## Task to carry out
Would you please copy every line from the records that contains the word "substituting"?

★ ★ ★ ★ ★ ★ ★

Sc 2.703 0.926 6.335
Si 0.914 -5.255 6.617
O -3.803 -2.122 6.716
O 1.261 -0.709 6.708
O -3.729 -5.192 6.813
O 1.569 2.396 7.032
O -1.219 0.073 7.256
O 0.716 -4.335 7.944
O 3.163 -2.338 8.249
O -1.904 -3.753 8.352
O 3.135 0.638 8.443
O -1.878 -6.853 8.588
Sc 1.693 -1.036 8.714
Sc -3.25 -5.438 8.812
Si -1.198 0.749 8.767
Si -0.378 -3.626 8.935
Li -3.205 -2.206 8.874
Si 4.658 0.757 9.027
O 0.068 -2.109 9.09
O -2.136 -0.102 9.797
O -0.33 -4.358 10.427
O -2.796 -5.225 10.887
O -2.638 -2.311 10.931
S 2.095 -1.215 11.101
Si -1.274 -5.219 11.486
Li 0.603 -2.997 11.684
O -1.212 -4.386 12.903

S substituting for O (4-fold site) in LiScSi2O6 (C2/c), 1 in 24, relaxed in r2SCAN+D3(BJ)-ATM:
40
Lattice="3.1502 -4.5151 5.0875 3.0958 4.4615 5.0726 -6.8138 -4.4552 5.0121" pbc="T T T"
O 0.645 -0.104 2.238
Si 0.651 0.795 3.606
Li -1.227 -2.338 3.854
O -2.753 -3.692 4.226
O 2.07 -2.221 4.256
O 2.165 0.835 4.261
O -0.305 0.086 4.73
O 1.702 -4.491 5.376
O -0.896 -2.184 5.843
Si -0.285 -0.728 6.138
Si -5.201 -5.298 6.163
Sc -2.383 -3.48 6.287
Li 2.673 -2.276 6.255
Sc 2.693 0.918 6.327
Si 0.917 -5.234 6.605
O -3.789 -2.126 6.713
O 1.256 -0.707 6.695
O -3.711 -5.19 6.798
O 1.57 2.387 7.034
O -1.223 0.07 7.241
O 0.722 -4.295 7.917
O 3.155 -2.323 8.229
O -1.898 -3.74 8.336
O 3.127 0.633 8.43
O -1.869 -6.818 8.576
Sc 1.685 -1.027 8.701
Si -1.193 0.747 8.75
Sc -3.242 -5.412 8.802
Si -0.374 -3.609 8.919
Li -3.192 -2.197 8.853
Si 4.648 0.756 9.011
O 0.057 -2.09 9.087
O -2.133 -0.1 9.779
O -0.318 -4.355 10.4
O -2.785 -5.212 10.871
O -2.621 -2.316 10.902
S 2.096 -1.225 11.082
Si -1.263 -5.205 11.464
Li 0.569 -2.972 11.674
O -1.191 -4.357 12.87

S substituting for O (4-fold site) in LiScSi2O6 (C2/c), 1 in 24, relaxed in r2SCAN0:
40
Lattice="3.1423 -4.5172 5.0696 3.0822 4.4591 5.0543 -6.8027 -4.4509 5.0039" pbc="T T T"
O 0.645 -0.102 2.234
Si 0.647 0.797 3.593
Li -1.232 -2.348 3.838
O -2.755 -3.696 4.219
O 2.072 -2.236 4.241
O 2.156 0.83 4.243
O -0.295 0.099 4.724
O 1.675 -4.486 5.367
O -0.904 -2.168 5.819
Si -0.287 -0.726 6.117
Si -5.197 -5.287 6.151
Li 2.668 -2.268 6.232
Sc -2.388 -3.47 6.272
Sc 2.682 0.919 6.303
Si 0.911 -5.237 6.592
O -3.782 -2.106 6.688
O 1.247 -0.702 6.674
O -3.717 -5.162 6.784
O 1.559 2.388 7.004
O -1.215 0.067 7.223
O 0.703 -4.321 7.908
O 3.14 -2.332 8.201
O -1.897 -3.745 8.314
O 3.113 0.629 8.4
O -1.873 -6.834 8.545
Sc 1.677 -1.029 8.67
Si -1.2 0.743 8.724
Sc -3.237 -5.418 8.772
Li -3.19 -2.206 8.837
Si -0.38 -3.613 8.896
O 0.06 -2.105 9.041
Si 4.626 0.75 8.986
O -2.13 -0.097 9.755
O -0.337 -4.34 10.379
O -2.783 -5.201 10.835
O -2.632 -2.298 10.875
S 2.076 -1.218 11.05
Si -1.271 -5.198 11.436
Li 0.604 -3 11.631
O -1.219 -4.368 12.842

★ ★ ★ ★ ★ ★ ★

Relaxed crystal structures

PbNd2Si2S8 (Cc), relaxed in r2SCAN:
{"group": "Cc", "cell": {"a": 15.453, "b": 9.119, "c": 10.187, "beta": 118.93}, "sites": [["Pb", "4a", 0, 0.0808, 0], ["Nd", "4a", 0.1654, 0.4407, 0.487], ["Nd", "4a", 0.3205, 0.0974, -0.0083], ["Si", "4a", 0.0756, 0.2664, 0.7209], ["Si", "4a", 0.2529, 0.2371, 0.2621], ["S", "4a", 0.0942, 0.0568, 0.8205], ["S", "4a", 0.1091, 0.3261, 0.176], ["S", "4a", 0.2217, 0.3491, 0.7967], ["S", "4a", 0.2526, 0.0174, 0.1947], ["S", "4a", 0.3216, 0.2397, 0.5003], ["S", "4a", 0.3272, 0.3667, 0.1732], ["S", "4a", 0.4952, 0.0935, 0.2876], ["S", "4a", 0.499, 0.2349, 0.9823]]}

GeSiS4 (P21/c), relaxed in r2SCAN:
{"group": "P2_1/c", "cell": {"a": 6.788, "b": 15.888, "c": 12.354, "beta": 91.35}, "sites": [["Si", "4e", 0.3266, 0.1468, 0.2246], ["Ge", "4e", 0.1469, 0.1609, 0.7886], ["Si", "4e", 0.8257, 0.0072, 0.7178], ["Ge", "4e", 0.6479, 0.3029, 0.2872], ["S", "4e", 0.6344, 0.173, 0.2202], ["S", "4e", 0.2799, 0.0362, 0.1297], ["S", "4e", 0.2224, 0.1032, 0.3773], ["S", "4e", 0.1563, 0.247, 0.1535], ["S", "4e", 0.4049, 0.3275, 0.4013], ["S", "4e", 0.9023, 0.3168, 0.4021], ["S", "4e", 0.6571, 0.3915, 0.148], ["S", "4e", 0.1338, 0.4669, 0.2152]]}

★ ★ ★ ★ ★ ★ ★

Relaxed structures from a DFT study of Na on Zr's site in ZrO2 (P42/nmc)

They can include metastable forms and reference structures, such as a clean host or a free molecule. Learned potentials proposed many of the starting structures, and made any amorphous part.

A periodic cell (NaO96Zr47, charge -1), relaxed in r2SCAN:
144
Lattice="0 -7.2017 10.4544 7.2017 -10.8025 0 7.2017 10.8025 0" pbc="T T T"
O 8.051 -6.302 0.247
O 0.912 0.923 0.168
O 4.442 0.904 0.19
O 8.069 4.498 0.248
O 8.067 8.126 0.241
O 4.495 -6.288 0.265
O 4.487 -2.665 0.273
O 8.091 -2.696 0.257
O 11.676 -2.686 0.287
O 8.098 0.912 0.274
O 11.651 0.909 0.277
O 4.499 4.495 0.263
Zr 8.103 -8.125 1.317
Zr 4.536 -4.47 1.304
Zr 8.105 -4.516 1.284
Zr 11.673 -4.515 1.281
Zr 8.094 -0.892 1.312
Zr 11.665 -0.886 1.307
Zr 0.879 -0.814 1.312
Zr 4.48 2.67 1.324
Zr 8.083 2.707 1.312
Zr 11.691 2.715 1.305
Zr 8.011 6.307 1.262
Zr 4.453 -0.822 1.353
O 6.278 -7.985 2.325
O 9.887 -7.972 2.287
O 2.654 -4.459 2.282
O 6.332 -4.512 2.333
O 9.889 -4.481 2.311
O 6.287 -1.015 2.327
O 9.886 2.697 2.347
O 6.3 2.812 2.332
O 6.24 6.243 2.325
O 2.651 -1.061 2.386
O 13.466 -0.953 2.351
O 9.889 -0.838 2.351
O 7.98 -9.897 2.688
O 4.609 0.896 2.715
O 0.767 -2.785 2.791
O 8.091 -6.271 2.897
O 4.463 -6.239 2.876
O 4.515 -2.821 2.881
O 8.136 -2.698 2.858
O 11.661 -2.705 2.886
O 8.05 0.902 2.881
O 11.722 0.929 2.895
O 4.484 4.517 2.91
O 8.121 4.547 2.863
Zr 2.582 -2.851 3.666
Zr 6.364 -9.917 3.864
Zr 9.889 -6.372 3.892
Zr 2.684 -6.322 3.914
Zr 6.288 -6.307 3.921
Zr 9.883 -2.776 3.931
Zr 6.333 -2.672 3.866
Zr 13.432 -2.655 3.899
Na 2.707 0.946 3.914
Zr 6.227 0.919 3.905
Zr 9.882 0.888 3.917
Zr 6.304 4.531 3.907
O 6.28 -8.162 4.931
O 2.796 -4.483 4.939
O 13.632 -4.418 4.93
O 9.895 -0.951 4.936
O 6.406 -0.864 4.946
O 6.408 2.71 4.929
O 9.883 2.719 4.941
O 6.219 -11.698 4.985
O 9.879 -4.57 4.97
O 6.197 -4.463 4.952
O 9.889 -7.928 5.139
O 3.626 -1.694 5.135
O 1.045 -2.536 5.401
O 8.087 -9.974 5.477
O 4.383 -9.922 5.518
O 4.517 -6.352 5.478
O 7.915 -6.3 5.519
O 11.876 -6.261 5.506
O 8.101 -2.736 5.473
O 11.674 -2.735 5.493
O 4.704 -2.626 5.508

★ ★ ★ ★ ★ ★ ★

## Written reply
S substituting for O (4-fold site) in LiScSi2O6 (C2/c), 1 in 24, relaxed in r2SCAN+D3(BJ)-ATM:
S substituting for O (4-fold site) in LiScSi2O6 (C2/c), 1 in 24, relaxed in r2SCAN0:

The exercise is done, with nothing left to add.